I can think of one situation where having a given maximum response time would be necessary; viewing "3D" content using (currently LCD) shutter glasses. In order to use this technique, where the left eye image is displayed while the right eye is blinded and vice versa, the display has to be able to completely change images over the whole frame at twice the desired frame rate. Twice because you need two images for each frame; one for each eye.
For 30fps you need to change the image 60 times per second which is once every 16.7 milliseconds. The time to switch frames should actually be much shorter than this because the frame must be switched and stable before you can switch the eye shutters.
The sequence would be:
1. Open the right eye shutter while the diplay is showing a stable right eye image.
2. Close both shutters while the display is transitioning between the frame's right and left images.
3. Open the left shutter.
4. Close both shutters while the display is changing to the next frame's right image.
5. Repeat from step 1.
The response time of the set dictates the length of steps 2 and 4. You obviously want to keep this as short as possible in relation to steps 1 and 3 because neither eye is seeing anything during the transition time. So, for alternate image 3D content viewing, the faster the set's response time the better, regardless of the length of retinal retention.

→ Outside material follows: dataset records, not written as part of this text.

Simulation summary

rock-salt MgSe in Fm-3m, -1.5% uniaxial strain along [111] by OFR2 => energy relative to the unstrained cell 1.632 meV/atom, uniaxial stress, positive in tension -1.727 GPa
tetragonal Sc<sub>2</sub>ZnIn in No. 123, under +2.25% shear between [100] and [001] by GGA-PBEsol => lowest optical phonon at the zone centre (negative if imaginary) 112.1 cm⁻¹
orthorhombic Rb<sub>2</sub>PtSe<sub>2</sub> in No. 71 by HSE06 hybrid DFT (remark: without LO-TO splitting) => highest zone-center phonon frequency 220 cm-1
rhombohedral ordered Hg<sub>0.6</sub>Zn<sub>0.4</sub>Se<sub>0.4</sub>Te<sub>0.6</sub> in No. 160 by r2SCAN meta-GGA => lowest optical phonon at the zone centre (negative if imaginary) 15.12 cm⁻¹
NiCu3 in Pm-3m by HSE12s => volume 11.6 Å³/atom
AsOF in P21 by DFT-LDA (remark: doubtful: it relaxed to a cell whose proportions differ from the given one's by over 8%) => lowest optical phonon at the zone centre (negative if imaginary) 80.78 cm⁻¹
tetragonal Ag<sub>2</sub>CdI<sub>4</sub> in No. 111 by r2SCAN meta-GGA => volume 38.4 Å³/atom
Rb2PdF3Cl in Amm2 by PET-MAD-S 1.6 (machine-learned potential) => formation energy -2.21 eV/atom
tetragonal In<sub>8</sub>NP<sub>7</sub> in No. 115 by GFN1-xTB (tight binding) => shear modulus (Hill average) 25.60 GPa, Young's modulus (Hill average) 68.07 GPa, elastic constant C11 106.3 GPa, elastic constant C12 40.49 GPa, elastic constant C13 54.39 GPa, elastic constant C33 89.00 GPa
tetragonal MnZnSn in No. 129 by GGA-PBEsol (remark: not the ground state) => density of states within about 0.2 eV of the Fermi level 0.559 states/eV per atom, spin polarisation near the Fermi level -41.54 %, largest spin moment on one atom 2.343 μB
Ag2SnGeCl6 in R3 by GGA-PBEsol => volume 26.2 Å³/atom
monoclinic ordered V<sub>2</sub>In<sub>0.5</sub>Ga<sub>0.5</sub> in No. 12 by r2SCAN meta-GGA => mean distance from the V site to its 12 nearest neighbours 2.777 Å
BaB2GeO6 in R-3 by GGA-PBEsol => mean electron effective mass 1.32 m_e
rhombohedral SnS<sub>2</sub> in No. 166, under biaxial strain of +0.8% in the (0001) plane by N12-SX => theoretical smallest direct gap 2.530 eV; vs observed: unstrained SnS2 (CdI2 type (C6), P-3m1): smallest direct gap 2.88 eV (direct transition, optical absorption)
triclinic MgBi<sub>4</sub>O<sub>8</sub> in No. 2, (001)-plane biaxial strain: +2%, cell clamped out of plane by PET-OMAD-S+D3(BJ) (machine-learned potential) (remark: without LO-TO splitting) => highest zone-center phonon frequency 530 cm-1
orthorhombic Si<sub>2</sub>GeS<sub>6</sub> in No. 43 by rSCAN => mean electron effective mass 0.94 m_e
orthorhombic ordered Ga<sub>0.75</sub>Al<sub>0.25</sub>P<sub>0.25</sub>As<sub>0.75</sub> in No. 38, (001)-plane biaxial strain: +1.5%, cell clamped out of plane by GGA-PBEsol (remark: without LO-TO splitting) => highest zone-center phonon frequency 361 cm-1
CaMgIn in P4/nmm, at 1 GPa by HSE06 hybrid DFT => lowest optical phonon at the zone centre (negative if imaginary) 74.67 cm⁻¹
trigonal Cr<sub>2</sub>WRh<sub>9</sub> in No. 164 by PET-OMat-S (machine-learned potential) => bulk modulus 218 GPa
rhombohedral ordered Ga<sub>1.5</sub>Al<sub>0.5</sub>O<sub>3</sub> in No. 148 by r²SCAN+D3(BJ)-ATM => formation energy -2.37 eV/atom
orthorhombic HfSnO<sub>4</sub> in No. 65, P = 7.5 GPa by DFT-LDA => volume 11.6 Å³/atom
antiperovskite Sr3PbO in Pm-3m by SOGGA11 => volume 30.1 Å³/atom; vs observed: volume 27.32 Å³/atom (diffraction)
NaYRuH6 in F-43m by GGA-PBEsol => static dielectric constant 12.1
HfNb2C2 in Immm by r²SCAN+SOC => theoretical band gap 0.00 eV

At 30fps, 2ms response might be ok, or even 4ms if the set was bright enough. Note, though, that quoted LCD response times are somewhat like quoted contrast ratios. There are various ways of measuring them and the manufacturer will generally use one that sounds the best. The actual time from one fully stable image to a totally different fully stable image is probably longer than the response time specified. Here's an article that talks about this:
LCD Televisions and Image Lag
Whether 3D capability is a desired feature, that would help sell sets, is debatable. I can see it being an interesting feature for video games. The recent release of the movie "Beowulf" in 3D indicates that there could be some interest in having this technology in a home theatre.
It's unlikely that current LCD TV technology could handle it. Plasma may be able to do it. DLP, with its 16 micro
second response times, can handle it easily, and Samsung has included this capability in some of their current DLP RPTV sets.